2021 update: Modern versions of MSVC don’t need manual use of _mm256_zeroupper()
even when compiling AVX intrinsics without /arch:AVX
. VS2010 did.
The behavior that you are seeing is the result of expensive state-switching.
See page 102 of Agner Fog’s manual:
http://www.agner.org/optimize/microarchitecture.pdf
Every time you improperly switch back and forth between SSE and AVX instructions, you will pay an extremely high (~70) cycle penalty.
When you compile without /arch:AVX
, VS2010 will generate SSE instructions, but will still use AVX wherever you have AVX intrinsics.
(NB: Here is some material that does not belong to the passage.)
Simulation summary

DFT (PBE) gives aluminum (Al) [Fm-3m, No. 225] an elastic stiffness coefficient c44 of 36.70 GPa, a direction-averaged Drude plasma frequency of 12.45 eV, a direction-averaged resistivity scaling figure of merit (ρ0λ) of 5.039 10⁻¹⁶ Ω m², a ν_VRH of 0.317, an aggregate compressional wave velocity VP of 6.713 km/s and a S-wave velocity of the polycrystalline material of 3.476 km/s. Experimentally, Al (Fm-3m) has a C44 of 28 GPa (fcc, single crystal, 298 K), a plasma energy of 15.3 eV (Drude fit to optical data), a product of resistivity and mean free path of 7.6 10⁻¹⁶ Ω m² (single crystal, by Fuchs' model, residual resistivity against thickness), a Poisson's ratio of 0.35 (293 K), a longitudinal speed of sound of 6300 m/s (typical value) and a transverse speed of sound of 3.1 km/s (torsion wave in bar).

Therefore, you’ll get code that has both SSE and AVX instructions – which will have those state-switching penalties. (VS2010 knows this, so it emits that warning you’re seeing.)
Therefore, you should use either all SSE, or all AVX. Specifying /arch:AVX
tells the compiler to use all AVX.
It sounds like you’re trying to make multiple code paths: one for SSE, and one for AVX.
For this, I suggest you separate your SSE and AVX code into two different compilation units. (one compiled with /arch:AVX
and one without) Then link them together and make a dispatcher to choose based on the what hardware it’s running on.
If you need to mix SSE and AVX, be sure to use _mm256_zeroupper()
or _mm256_zeroall()
appropriately to avoid the state-switching penalties.